PROBLEM A —
Using the text about Marcello's vocal music and satires, please answer these questions:
(i) For which two people were several of his chamber duets composed?
(ii) In what year was Il teatro alla moda first published?
(iii) Which three opera figures are named as having their singing styles imitated in Carissima figlia?
PROBLEM B —
Check each statement against the text about Marcello's vocal music and satires. Reply yes if it agrees or no if it does not, and quote the exact words that decide it.
(i) The texts of the lyrical cantatas were usually heroic.
(ii) Some of the dramatic cantatas on tragic and heroic subjects have no arias.
(iii) Il teatro alla moda first appeared under its author's name.

In the 1710s, when Marcello was coaching the young Faustina Bordoni and writing music for Roman nobles, such as the Borghese family, he led, in parallel with Apostolo Zeno’s attempted reform of the opera libretto, a movement to reform singing style. Here his goal was to remove ‘tasteless’ ornamentation and to focus more on actual sound. In this phase of his life, his vocal music was much more lyrical and formally structured. Several of his chamber duets were composed for Laura and Virginia Predieri. The vast majority of his lyrical cantatas seem to have been written for performances at weekly academies (social gatherings of the nobility that featured poetry, music, oratory and debate). The texts, many of which were written by the composer, were usually pastoral. Mattheson praised the rhetorical detail of Marcello’s approach to the setting of (lyrical) aria texts. More original are Marcello’s intensely dramatic cantatas on tragic and heroic subjects from antiquity, which feature such figures as Andromeda, Arianna, Cleopatra, Dido, Medea and Timothy (probably mediated through the dramas of Corneille and Racine). Some of these works lack arias: others use abberations of musical notation to express a heroine’s (or hero’s) mental frenzy or anguish. Although the subject matter is again usually from antiquity, Marcello’s serenatas are somewhat more conventional and use obbligato instruments and instrumental figuration to reinforce images and to convey elements of the drama.

The lighter side of Marcello’s nature was expressed in his several satires. Of prime importance among these is the treatise Il teatro alla moda, first published anonymously in 1720, which is concerned especially with the decline of careful composition and well-rehearsed performance, as well as the invasion of Bolognese singers, at the Teatro S Angelo, Venice. It was especially popular in Italy in the 18th century, in France in the 19th, and in Germany in the early 20th, and it appears never to have been out of print from the time of its writing to the present. Comic musical works include the letter cantata Carissima figlia (1718), in which the singing styles of such opera figures as Vittoria Tesi, Faustina Bordoni and Gaetano Berenstadt are imitated; the castrato madrigals, in which it is debated whether the divinity of the singing of (adult) male sopranos and altos can save them from eternal damnation (1715); and the comic intermezzos Spago e Filetta (?1719). Although Marcello’s two late oratorios are not satirical works, a playful mood prevails.

DATA SHOWN —
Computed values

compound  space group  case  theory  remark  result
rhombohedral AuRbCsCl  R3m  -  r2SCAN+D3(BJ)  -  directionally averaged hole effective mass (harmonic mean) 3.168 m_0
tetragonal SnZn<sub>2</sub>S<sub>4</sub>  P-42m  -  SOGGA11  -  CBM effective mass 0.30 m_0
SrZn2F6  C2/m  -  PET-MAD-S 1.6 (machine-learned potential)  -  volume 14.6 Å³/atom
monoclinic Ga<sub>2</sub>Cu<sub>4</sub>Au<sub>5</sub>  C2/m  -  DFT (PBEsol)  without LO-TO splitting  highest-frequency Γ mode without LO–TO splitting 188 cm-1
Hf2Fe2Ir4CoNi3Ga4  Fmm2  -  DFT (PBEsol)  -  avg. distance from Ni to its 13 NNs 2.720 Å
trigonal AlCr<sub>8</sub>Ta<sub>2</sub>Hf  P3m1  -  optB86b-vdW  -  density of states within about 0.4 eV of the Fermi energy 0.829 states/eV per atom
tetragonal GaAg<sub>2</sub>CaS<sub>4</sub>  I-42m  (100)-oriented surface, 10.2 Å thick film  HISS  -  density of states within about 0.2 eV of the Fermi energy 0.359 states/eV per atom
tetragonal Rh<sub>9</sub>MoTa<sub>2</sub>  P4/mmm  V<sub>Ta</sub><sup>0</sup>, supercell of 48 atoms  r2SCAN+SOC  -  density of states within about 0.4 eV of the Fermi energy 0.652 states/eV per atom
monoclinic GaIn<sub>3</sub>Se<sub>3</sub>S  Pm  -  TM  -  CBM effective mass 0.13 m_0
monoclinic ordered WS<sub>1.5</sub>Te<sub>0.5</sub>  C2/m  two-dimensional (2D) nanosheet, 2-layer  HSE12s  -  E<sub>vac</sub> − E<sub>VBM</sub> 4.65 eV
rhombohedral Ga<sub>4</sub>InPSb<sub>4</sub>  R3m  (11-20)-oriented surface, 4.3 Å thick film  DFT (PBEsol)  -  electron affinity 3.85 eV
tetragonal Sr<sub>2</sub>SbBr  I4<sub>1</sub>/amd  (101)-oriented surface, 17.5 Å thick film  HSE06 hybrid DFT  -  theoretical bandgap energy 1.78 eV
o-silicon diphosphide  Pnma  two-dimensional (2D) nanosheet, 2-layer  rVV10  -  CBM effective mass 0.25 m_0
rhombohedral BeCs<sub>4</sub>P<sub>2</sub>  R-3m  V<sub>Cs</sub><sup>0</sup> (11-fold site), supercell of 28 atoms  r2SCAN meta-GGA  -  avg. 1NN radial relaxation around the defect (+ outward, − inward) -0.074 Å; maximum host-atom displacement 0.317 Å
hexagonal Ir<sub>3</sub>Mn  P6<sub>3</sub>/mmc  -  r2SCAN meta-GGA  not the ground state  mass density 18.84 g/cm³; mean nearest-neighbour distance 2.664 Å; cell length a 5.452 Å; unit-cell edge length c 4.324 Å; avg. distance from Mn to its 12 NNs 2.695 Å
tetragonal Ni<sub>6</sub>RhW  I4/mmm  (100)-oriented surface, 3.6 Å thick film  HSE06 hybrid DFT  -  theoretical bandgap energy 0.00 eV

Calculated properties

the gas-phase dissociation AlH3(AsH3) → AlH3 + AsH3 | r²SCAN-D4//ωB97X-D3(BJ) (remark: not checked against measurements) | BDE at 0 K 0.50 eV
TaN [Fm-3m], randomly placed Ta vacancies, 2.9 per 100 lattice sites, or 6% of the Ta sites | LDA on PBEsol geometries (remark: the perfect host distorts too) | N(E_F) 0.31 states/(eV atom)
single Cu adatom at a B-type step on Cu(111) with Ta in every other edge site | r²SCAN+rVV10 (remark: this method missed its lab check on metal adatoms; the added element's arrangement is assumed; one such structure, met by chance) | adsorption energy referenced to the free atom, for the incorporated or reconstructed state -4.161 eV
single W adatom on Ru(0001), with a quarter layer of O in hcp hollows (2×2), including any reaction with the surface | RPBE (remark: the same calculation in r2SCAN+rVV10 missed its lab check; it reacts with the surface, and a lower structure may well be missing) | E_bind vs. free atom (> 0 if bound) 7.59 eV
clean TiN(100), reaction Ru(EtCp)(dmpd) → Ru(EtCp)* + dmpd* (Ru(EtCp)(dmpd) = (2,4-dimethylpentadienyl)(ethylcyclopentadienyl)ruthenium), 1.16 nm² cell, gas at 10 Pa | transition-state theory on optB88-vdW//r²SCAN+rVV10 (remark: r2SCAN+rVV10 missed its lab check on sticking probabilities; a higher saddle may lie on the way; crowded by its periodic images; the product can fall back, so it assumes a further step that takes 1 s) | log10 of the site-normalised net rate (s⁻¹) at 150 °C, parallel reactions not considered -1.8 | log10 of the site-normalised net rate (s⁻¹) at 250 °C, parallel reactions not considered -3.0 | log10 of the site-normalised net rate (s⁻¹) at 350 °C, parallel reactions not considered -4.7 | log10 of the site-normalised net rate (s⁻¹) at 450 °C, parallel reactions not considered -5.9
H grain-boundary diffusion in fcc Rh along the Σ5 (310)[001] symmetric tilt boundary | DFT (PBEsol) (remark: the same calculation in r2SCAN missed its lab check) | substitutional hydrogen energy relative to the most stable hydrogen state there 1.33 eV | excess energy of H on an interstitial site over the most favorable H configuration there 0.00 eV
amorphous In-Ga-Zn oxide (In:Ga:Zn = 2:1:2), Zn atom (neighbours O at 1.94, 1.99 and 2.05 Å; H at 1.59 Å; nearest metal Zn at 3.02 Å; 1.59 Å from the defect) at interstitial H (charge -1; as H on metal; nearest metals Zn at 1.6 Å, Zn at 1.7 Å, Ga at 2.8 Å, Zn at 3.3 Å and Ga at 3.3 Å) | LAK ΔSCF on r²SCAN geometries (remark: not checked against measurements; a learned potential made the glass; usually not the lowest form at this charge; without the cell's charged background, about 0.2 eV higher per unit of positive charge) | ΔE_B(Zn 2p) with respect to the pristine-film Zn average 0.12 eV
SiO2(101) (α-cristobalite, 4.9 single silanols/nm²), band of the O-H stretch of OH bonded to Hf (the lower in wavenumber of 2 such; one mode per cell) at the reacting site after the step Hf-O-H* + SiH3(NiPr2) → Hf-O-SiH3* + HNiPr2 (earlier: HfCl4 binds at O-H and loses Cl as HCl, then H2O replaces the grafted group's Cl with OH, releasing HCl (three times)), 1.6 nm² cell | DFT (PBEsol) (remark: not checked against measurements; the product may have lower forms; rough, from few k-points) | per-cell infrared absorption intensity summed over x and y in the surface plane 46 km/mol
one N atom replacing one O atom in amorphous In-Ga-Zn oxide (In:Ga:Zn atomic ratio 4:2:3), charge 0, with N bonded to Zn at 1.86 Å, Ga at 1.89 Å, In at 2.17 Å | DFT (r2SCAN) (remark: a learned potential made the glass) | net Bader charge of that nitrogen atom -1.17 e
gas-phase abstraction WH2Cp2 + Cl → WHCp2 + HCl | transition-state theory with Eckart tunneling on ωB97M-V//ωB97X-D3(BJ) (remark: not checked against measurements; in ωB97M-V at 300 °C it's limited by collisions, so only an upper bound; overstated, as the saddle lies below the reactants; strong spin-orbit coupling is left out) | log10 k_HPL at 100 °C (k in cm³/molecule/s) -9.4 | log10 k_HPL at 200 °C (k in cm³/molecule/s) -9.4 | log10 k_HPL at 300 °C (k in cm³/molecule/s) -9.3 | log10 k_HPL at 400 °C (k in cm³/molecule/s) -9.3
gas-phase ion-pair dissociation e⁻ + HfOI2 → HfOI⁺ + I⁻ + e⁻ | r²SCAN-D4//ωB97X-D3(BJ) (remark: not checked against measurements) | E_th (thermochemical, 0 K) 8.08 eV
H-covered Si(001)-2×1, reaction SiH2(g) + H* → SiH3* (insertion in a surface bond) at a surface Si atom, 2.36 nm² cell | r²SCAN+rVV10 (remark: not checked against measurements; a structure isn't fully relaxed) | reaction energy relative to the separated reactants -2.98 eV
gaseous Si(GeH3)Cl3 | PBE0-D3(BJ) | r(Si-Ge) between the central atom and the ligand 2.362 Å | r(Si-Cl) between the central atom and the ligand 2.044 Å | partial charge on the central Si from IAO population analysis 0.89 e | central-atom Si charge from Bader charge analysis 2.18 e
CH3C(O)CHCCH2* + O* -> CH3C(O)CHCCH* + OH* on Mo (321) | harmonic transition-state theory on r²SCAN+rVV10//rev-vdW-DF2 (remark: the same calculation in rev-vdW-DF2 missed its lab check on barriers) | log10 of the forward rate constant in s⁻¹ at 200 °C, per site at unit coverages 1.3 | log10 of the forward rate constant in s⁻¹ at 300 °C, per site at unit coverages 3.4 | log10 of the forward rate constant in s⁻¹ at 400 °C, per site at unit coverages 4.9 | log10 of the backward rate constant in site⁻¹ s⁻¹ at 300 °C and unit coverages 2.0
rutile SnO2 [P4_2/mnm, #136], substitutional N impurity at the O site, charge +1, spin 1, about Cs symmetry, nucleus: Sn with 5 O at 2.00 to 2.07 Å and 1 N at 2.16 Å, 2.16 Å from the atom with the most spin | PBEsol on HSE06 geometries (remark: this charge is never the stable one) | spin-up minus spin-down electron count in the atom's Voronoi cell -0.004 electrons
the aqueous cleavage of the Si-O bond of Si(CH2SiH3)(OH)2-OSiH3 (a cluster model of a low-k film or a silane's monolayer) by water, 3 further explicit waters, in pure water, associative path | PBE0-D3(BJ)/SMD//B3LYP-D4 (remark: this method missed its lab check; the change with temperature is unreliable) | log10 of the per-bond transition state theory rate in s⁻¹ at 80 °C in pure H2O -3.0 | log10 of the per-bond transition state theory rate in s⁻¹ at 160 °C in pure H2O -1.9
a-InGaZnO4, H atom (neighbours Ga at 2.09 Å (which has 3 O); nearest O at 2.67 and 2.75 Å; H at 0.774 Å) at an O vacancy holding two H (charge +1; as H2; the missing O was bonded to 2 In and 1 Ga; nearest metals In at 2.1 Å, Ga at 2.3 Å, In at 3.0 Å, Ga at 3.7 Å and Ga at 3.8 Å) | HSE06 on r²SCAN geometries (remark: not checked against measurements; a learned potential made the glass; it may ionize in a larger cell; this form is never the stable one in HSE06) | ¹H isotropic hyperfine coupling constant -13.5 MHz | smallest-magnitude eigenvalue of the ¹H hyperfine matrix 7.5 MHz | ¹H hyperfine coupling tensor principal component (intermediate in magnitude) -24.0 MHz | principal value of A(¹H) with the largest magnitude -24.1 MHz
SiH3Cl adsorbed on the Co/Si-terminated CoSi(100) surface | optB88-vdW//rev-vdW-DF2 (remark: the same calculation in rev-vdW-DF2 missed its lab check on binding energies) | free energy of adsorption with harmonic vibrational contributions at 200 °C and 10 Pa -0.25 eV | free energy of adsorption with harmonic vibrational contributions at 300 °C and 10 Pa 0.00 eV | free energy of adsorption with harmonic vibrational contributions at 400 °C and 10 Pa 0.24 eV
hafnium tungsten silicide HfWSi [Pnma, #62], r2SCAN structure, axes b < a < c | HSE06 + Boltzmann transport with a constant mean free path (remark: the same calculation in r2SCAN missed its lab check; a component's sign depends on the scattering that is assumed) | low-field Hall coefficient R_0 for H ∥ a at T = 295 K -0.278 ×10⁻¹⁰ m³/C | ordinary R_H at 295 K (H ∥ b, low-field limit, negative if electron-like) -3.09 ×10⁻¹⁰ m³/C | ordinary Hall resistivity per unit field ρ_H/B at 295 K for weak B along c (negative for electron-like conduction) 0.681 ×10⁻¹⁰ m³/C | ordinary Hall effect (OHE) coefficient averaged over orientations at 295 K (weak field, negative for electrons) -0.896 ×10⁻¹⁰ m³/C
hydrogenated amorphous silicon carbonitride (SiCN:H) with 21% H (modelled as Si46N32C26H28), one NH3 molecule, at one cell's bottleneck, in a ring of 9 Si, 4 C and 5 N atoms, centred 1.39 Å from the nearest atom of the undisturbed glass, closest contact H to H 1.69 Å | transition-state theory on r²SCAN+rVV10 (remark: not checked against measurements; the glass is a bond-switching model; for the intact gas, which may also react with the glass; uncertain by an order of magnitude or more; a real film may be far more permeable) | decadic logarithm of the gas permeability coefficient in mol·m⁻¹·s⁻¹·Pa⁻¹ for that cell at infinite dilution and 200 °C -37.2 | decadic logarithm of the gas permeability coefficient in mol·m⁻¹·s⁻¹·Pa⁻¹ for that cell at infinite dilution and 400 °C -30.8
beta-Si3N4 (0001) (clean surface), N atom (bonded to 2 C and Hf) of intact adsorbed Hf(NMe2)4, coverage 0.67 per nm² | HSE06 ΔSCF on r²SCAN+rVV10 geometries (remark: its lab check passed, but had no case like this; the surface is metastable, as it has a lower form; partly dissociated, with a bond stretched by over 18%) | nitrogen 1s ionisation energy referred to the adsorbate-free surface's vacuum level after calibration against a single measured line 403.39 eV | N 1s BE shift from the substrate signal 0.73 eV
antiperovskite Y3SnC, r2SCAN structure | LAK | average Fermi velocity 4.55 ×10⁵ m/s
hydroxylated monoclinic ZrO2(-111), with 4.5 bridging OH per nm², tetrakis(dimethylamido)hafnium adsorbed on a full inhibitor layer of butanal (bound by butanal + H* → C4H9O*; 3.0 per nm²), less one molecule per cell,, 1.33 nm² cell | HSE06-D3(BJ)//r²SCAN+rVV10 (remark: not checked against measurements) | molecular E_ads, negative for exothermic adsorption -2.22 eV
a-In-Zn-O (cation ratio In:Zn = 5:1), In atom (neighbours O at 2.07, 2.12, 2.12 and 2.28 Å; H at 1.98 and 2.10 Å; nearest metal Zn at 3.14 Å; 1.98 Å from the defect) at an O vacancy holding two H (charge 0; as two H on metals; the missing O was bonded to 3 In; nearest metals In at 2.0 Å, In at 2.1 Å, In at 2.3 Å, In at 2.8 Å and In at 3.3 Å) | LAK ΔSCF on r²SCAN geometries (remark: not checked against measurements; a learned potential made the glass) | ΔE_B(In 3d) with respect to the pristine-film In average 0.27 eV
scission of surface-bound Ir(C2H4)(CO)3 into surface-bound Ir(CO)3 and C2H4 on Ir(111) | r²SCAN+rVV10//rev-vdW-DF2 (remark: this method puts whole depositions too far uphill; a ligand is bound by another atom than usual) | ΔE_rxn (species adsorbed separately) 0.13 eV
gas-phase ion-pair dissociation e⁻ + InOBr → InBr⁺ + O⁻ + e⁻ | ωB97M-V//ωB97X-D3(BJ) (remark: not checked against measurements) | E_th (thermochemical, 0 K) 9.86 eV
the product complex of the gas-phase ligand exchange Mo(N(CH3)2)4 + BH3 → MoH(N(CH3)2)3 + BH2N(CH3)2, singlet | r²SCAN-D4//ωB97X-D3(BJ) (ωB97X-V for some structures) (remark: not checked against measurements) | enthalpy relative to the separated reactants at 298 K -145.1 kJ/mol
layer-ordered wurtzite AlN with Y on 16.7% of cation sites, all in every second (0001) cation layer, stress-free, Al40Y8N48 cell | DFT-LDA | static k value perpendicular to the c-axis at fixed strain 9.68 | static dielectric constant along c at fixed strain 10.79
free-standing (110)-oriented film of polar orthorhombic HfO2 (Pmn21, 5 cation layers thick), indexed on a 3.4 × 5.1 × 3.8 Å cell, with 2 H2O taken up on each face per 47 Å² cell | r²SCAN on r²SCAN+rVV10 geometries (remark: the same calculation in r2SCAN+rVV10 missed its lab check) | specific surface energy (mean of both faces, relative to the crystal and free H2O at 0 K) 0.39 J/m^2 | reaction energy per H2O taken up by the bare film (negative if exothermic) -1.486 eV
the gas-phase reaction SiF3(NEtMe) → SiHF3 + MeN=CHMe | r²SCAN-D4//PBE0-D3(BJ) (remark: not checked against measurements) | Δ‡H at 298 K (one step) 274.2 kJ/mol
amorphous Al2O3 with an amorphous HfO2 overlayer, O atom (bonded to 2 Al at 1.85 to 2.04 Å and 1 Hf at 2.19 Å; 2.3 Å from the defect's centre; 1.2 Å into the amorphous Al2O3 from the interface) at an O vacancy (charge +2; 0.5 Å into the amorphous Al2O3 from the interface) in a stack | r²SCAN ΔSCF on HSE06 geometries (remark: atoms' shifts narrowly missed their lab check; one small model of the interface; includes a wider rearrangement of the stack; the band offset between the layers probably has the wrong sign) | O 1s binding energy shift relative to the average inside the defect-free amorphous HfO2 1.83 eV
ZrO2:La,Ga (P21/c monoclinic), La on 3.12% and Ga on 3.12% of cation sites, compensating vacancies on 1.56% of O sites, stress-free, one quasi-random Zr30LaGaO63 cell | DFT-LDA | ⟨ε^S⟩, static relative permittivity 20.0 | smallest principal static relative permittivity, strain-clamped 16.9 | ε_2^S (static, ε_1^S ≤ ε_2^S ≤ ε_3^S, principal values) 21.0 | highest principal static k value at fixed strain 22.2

EXERCISE SOLUTION A —
(i) Laura and Virginia Predieri.
(ii) 1720.
(iii) Vittoria Tesi, Faustina Bordoni and Gaetano Berenstadt.

EXERCISE SOLUTION B —
(i) No: "The texts, many of which were written by the composer, were usually pastoral."
(ii) Yes: "Some of these works lack arias"
(iii) No: "first published anonymously in 1720"